TEA News Releases Online
May 1, 2012
Commissioner Robert Scott announces resignation
AUSTIN -Texas Commissioner of Education Robert Scott announced today that he will resign his office, effective July 2 on the fifth anniversary of his appointment to the state’s highest public education post.
Scott, 43, began his career at the Texas Education Agency in 1994 as an assistant director of governmental relations.
“I’ve been here since Jon was one and Katie was three months old,” he said, referring to his children. “It’s time.” Both children have now graduated from Texas public schools.
Scott, a lawyer, has dedicated his career to education policy matters, whether serving as a congressional aide, education aide to Gov. Rick Perry or through a variety of jobs at TEA, including serving as interim commissioner and deputy commissioner.

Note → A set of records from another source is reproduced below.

Machine-learning estimates (not first-principles results).

ML-DFT (r2SCAN) run on Ta2RhIrSn2 (space group Pm) finished: electronic dielectric constant = 17
ML-hybrid DFT (HSE06) run on Cs2WCl2F4 (space group C2/m) finished: estimated energy band gap = 2.3 eV
ML-DFT (r2SCAN) run on Ba2Au2In3 (space group C2/m) finished: bare plasma frequency ω_pl = 3.8 eV
ML-r2SCAN+rVV10 with HSE06 band edges run on CoGe2(110) deposited on ScPO4(110) (remark: this method failed a lab check) finished: barrier height Φ_Bn = 2.0 eV
ML-r2SCAN+rVV10 with HSE06 band edges run on MgWO4(010)/monoclinic ZrO2(11-1) heterojunction finished: ΔE_v (MgWO4 relative to ZrO2) = -0.7 eV
ML-hybrid DFT (HSE06) run on NaV5S8 (space group Cm), vanadium-on-S antisite defect (remark: further charges may be stable) finished: acceptor ionization energy (0/-) = 1.0 eV
ML-hybrid DFT (HSE06) run on Nd3FeGaSe7 (space group P63), Se-on-Fe antisite defect (Se_{Fe}) (remark: further charges may be stable; 4f levels left out) finished: donor level (+/0) above E_v = 0.5 eV
ML-r2SCAN with HSE06 band edges run on NaMg2GaTe4 (space group Pmn21), Mg vacancy, in the growth that favours it most (remark: further charges may be stable) finished: defect formation enthalpy with the Fermi energy at midgap = 1.1 eV
ML-hybrid DFT (HSE06) run on FeSi4As4 (space group P1), Te on the As site (Te_{As}) (remark: further charges may be stable) finished: donor level (+/0) above E_v = 1.7 eV
ML-r2SCAN+rVV10 run on Sn4Se13S20 (space group Pa-3), (100) surface finished: surface formation energy = 0.2 J/m²
ML-HSE06 + SOC run on Al0.75Ga0.25As0.0625Sb0.9375/AlAs0.1875Sb0.8125 on GaSb(001) (remark: this method failed a lab check) finished: ΔE_c (AlAs0.1875Sb0.8125 relative to Al0.75Ga0.25As0.0625Sb0.9375) = -0.1 eV
ML-DFT (r2SCAN) run on ZrWV2(110) surface (space group Fm-3m) finished: WF = 4.3 eV
ML-DFT (r2SCAN) run on amorphous Sr18.5Si17.3Y4.4O59.8 (remark: a learned potential made the glass) finished: E_form = -3.2 eV/atom
ML-HSE06 + SOC run on junction between InxGa1−xAs (x = 0.9375) and GaAs1−xSbx (x = 0.375) on a (001) AlSb substrate (remark: this method failed a lab check) finished: ΔE_v (In0.9375Ga0.0625As relative to GaAs0.625Sb0.375) = -0.4 eV
ML-r2SCAN+rVV10 run on film of BaO(100) on Bi2MgO6(110) (remark: this method failed a lab check) finished: separation work = 1.3 J/m²
ML-r2SCAN+rVV10 run on Ag2HgSe2(130) surface (space group C2/m) finished: ionization potential (IP) = 5.5 eV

Neural-network predictions for materials that may not exist (not calculations)

- Tm$_{3}$InC (Pm$\bar{3}$m): ML-PBEsol+SOC room-temperature resistivity 51 μΩ cm
- SmZn$_{2}$Co$_{4}$ (Immm): ML-r2SCAN meta-GGA room-temperature resistivity 24.2 μΩ cm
A fitted model's guesses for possibly hypothetical materials (not simulated directly).

[ML-r2SCAN] Ba3Li2Ag6Ge3F26 (P1): hole effective mass mh* = 20.9 mₑ
[ML-r²SCAN+rVV10] R-3m RbTbSe2(11-20) on Pm-3m BaSnO3(110), fit 3 (remark: this method failed a lab check): separation work = 1.06 J/m²
[ML-r2SCAN] amorphous Zn47Sn22Ga17Ni14 oxide (remark: a learned potential made the glass): static k value = 13.6
[ML-r2SCAN] Sr3Mo gate electrode on amorphous Al2O3 (remark: a learned potential made the glass): work per unit area to separate the interface without relaxation = 2.56 J/m²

Estimates, from a fitted model

For each compound: ML-estimated static dielectric constant; ML-estimated band gap energy [electronvolts]; ML-estimated volume per atom [Å³]; ML-estimated coefficient of thermal conductivity [W/mK]; ML-estimated heat of formation [eV/atom]
GeNO6Sm = 11, 4.49, 11.94, 3.11, -1.81
HSTb = 17, 2.35, 15.53, 4.11, -1.71
Na3O16Si4TcYb2 = 9, 2.84, 12.89, 3.11, -2.90
Ba2NiO7Si2 = 9, 4.76, 14.64, 2.75, -3.01
Ba2CoO7Sn2 = 13, 2.39, 15.37, 2.51, -2.32
Nd3O9Ru2 = 24, 0.51, 12.66, 2.53, -2.59
C6INNa6O3S = 6.4, 3.57, 17.33, 1.49, -0.85
Ag4Bi3Li5O9 = 17, 2.49, 14.27, 1.17, -1.24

Estimates, from a fitted model

# ML-estimated room-temperature thermal conductivity [W/(m K)]; ML-estimated energy of formation [eV/atom]; ML-estimated Young's modulus [gigapascals]
TlPrB8O14: 2.13 -2.7 81
Cu0.55Ag0.1Na0.3InTe2: 0.91 -0.42 37.0
Zn0.98Be0.02Se: 9.4 -0.9 77
Cr2PtS4: 3.45 -0.76 116
Co2Hf2O7: 5.2 -2.6 282
AgAl0.9Fe0.1Cr4S8: 2.28 -0.9 94
Fe5CdAg3O10: 2.93 -1.3 118
Ag9Cd6Sb3Te4Se14: 0.277 -0.31 33.1
HfSnAs: 15.8 -0.73 156
BiCuSeCl2: 0.82 -0.69 44.6
KI0.6Br0.4: 1.93 -1.8 16.3
In3CaLiS6: 1.36 -1.2 67
CuAl2SeS3: 1.99 -1.1 72
ScIrSb: 9.4 -1.0 158
Cd4HfSi: 17.8 -0.17 104
Mn3Ge2Te6: 1.60 -0.34 36.4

# Approximate values from a learned model for real and hypothetical materials

Compound; Functional; Remark; n-SBH [eV]
orthorhombic WTe2(001)/hexagonal MoSe2(0001) Schottky contact; ML-r2SCAN+rVV10 with HSE06 band edges; this method failed a lab check; 0.7
tetragonal PdHg(110)/cubic BP(111)A Schottky contact, fit 3; ML-r2SCAN+rVV10 with HSE06 band edges; this method failed a lab check; 1.2
NaCl-type NdSb(100)/cubic IrP3(110) Schottky contact; ML-r2SCAN+rVV10 with HSE06 band edges; "this method failed a lab check; 4f levels left out"; 1.0
hexagonal Pt2Si3(0001)/orthorhombic BiInO3(110) Schottky contact; ML-r2SCAN+rVV10 with HSE06 band edges; this method failed a lab check; 1.5
cubic RuAl(100)/hexagonal BeO(10-10) Schottky contact; ML-r2SCAN+rVV10 with HSE06 band edges; this method failed a lab check; 5.0
tetragonal Sn(100)/tetragonal RuIn3(001) Schottky contact; ML-r2SCAN+rVV10 with HSE06 band edges; this method failed a lab check; 0.3
orthorhombic PtGe2(010)/rhombohedral RbLaO2(10-14) Schottky contact; ML-r2SCAN+rVV10 with HSE06 band edges; this method failed a lab check; 1.9
TaN(11-20) (P-6m2)/stannite-type Cu2CdSnTe4(001) Schottky contact; ML-r2SCAN+rVV10 with HSE06 band edges; this method failed a lab check; 0.3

Estimates from a network trained on simulations for known or invented materials.

glassy Ge₂₄Sb₄₀S₃₆; ML-r²SCAN with HSE06's shift (remark: a learned potential made the glass; this method failed a lab check); estimated Tauc band gap: 0.49 eV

As a parent of public school children, Scott could see firsthand how policies he helped craft impacted the classroom. His children’s involvement in the fine arts, for example, convinced him of the importance of this area of study, causing him to be a steadfast advocate for the arts and the important role they play in the schools.
Other highlights of Scott’s career include:
- increased emphasis on early childhood and pre-kindergarten education through the development of pre-K curriculum standards and other school readiness initiatives;
- the establishment of the Texas High School Project, a public-private partnership that worked to improve college readiness and high school graduation rates;
- creation of the Texas Science, Technology, Engineering and Mathematics (T-STEM) initiative, an idea which has now been adopted by many states;
- working with the State Board of Education to improve the state’s curriculum standards, which form the backbone of instruction in the public schools. Last month, the SBOE adopted strengthened mathematics standards on a 14-0 vote.
- creation of Project Share, a free global online learning community where educators collaborate, share resources and showcase accomplishments. Less than two years old, Project Share already has 900,000 subscribers, including about 600,000 students.
“It’s been a privilege to serve as commissioner. I want to thank Gov. Perry for entrusting me with this job. I also want to thank the State Board of Education for working with me to provide the best public schools possible for our students,” Scott said.
Scott served as interim commissioner of TEA from Aug. 1, 2003 to Jan. 12, 2004 and again from July 2, 2007 to Oct. 15, 2007, before being appointed as commissioner on Oct. 16, 2007.
Scott is the only person to twice serve as interim commissioner and is now the fourth-longest serving commissioner in the agency’s history. No one has had a longer tenure in the past 20 years.
Although there were many new initiatives begun during his tenure, it also fell to Scott to twice oversee drastic downsizings of TEA during a budget crisis. This prompted reorganizations of the agency and the way it operates.
“As someone who has risen through the ranks, I’ve seen firsthand the dedicated service provided by TEA employees. I want to thank them for their unwavering devotion to Texas children,” he said.
“I want to express my sincere thanks to the educators who work tirelessly in our schools. I can’t thank them enough.”